▶ [Problem description]: Which lines of the entries below run from the one holding "We ran r²SCAN+D4" to the one holding "When Sr4Br7Cl in", inclusive? Set down exactly those lines and no others.
--------------------------------
Calculated properties

Task: estimate the RPBE//rev-vdW-DF2 result for the step in which adsorbed Al(CH₃)₃ and adsorbed IrF₆ react to give adsorbed Al(CH₃)₃F and adsorbed IrF₅ on Al/Ir-terminated IrAl(110) (remark: a bond is so stretched that an adsorbate may be little more than its pieces; the surface itself rearranges; the barrier may be far too high, as the path may not begin at the reactant's lowest pose; only an estimate, as no saddle converged).
Answer: activation barrier with respect to the separately adsorbed reactants 0.83 eV

Task: estimate the rev-vdW-DF2 result for the RuH₂(PF₃)₃* ⟶ RuH₂(PF₃)₂* + PF₃* dissociation on the mixed Ru/Si-terminated (110) facet of RuSi (CsCl type) (remark: this method puts whole depositions too far uphill).
Answer: Δ_rE for separately adsorbed species -0.47 eV

Q: What does RPBE//rev-vdW-DF2 give for the reaction Mo((CH3)3CN)2(N(CH3)2)* → Mo((CH3)3CN)2* + N(CH3)2* on Mo(110)?
A: The forward activation barrier from the adsorbed reactant is 0.41 eV.

Task: estimate the r2SCAN result for Ge₅La₂Ru₃ [Ibam] (unit cell chosen so that c < a < b).
Answer: a-axis length 10.031 angstrom, cell length b 12.555 angstrom and unit-cell parameter c 5.930 angstrom
In experiments on it, a = 10, b = 12.51, c = 5.92 Å (on the paper's own axes).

First-principles data

We ran r²SCAN+rVV10 on SrCuNiZn2 in Cmcm and found that its electronic density of states near the Fermi level (within about 0.2 eV) is 0.495 states/eV per atom.
When Ca2MgO3 in No. 71 (under 4.5 GPa) is calculated with r²SCAN+D4 (remark: without LO-TO splitting), the highest optical phonon frequency at Γ is 502 cm⁻¹.
We ran HSE06 hybrid DFT on NiSnF6 in No. 148 (uniaxial strain ∥ [0001]: -3%, transverse dimensions constant) and found that its ⟨d_NN⟩ is 1.970 Å, its shortest Sn–neighbor distance in the first coordination shell is 1.966 Å and its longest Sn bond length in the first coordination shell is 1.966 Å.
We ran optPBE-vdW on L10 NiFe in P4/mmm (-1.5% uniaxial strain along [100]) and found that its net magnetization is 1.61 Bohr magnetons per atom. Measurements on unstrained Fe0.5Ni0.5 (alloy, Fm-3m) find a saturation moment per atom of 1.56 μB (single crystal, 300 K, disordered, volume magnetization).
When KScTe2 in R-3m is calculated with SevenNet-0+D3(BJ) (machine-learned potential), the Hill shear modulus is 13.92 GPa, the Hill-averaged Young's modulus is 36.72 GPa, the elastic stiffness constant C11 is 53.12 GPa, the elastic stiffness constant C12 is 21.31 GPa, the elastic stiffness constant C13 is 26.48 GPa and the elastic stiffness constant C33 is 49.36 GPa.
We ran HSE06 hybrid DFT on In2Al3P5 in No. 119 (under 1 GPa) and found that its ΔV/V_0 is -1.186 %.
We ran r²SCAN+D4 on rhombohedral Bi (biaxially strained by -0.8% in the (11-20) plane) and found that its electronic density of states near the Fermi level (within about 0.2 eV) is 0.075 states/eV per atom.
When HfNbNi in No. 46 is calculated with r2SCAN meta-GGA, the electronic density of states near the Fermi level (within about 0.2 eV) is 0.967 states/eV per atom, the direction-averaged ω_p is 3.517 eV and the product of resistivity and electron mean free path, averaged over directions is 12.54 10⁻¹⁶ Ω m².
When Sr4Br7Cl in No. 6 is calculated with PET-OMAD-S+D3(BJ) (machine-learned potential), the shear sound speed (polycrystalline) is 1.597 km/s and the θ_D^el is 168.4 K.
When Rh3CuGa2 in No. 164 is calculated with r2SCAN meta-GGA, the heat of formation is -0.56 eV atom⁻¹.
When BSi2As in I-42d is calculated with r2SCAN meta-GGA, the heat of formation is -0.10 eV atom⁻¹.
We ran PET-OMat-S (machine-learned potential) on Y4Ru3In in No. 123 and found that its elastic stiffness constant C44 is 37.39 GPa, its Poisson's ratio (Hill) is 0.322, its longitudinal wave velocity of the polycrystalline aggregate is 4.386 km/s, its shear sound speed (polycrystalline) is 2.248 km/s and its θ_D^el is 270.2 K.
We ran r²SCAN+SOC on LaRh2GaGe in I4mm and found that its computed band-gap energy is 0.00 eV.
When BaSrAsI in No. 160 ((11-20)-plane biaxial strain: +1.6%, cell clamped out of plane) is calculated with DFT (PBEsol), the energy difference ΔE with respect to the unstrained lattice is 3.359 meV atom⁻¹ and the average in-plane stress (σ_xx + σ_yy)/2 (tensile > 0) is 0.959 GPa.
When CaLuS2 in P63/mmc is calculated with DFT (PBEsol), the resistivity ρ at 300 K is 23.5 μΩ·cm.
When Pd3Ge in No. 140 is calculated with vdW-DF-cx (remark: doubtful: it includes the strain energy of another functional's geometry), the heat of formation is -0.42 eV atom⁻¹.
--------------------------------
▶ [Expected answer]:
We ran r²SCAN+D4 on rhombohedral Bi (biaxially strained by -0.8% in the (11-20) plane) and found that its electronic density of states near the Fermi level (within about 0.2 eV) is 0.075 states/eV per atom.
When HfNbNi in No. 46 is calculated with r2SCAN meta-GGA, the electronic density of states near the Fermi level (within about 0.2 eV) is 0.967 states/eV per atom, the direction-averaged ω_p is 3.517 eV and the product of resistivity and electron mean free path, averaged over directions is 12.54 10⁻¹⁶ Ω m².
When Sr4Br7Cl in No. 6 is calculated with PET-OMAD-S+D3(BJ) (machine-learned potential), the shear sound speed (polycrystalline) is 1.597 km/s and the θ_D^el is 168.4 K.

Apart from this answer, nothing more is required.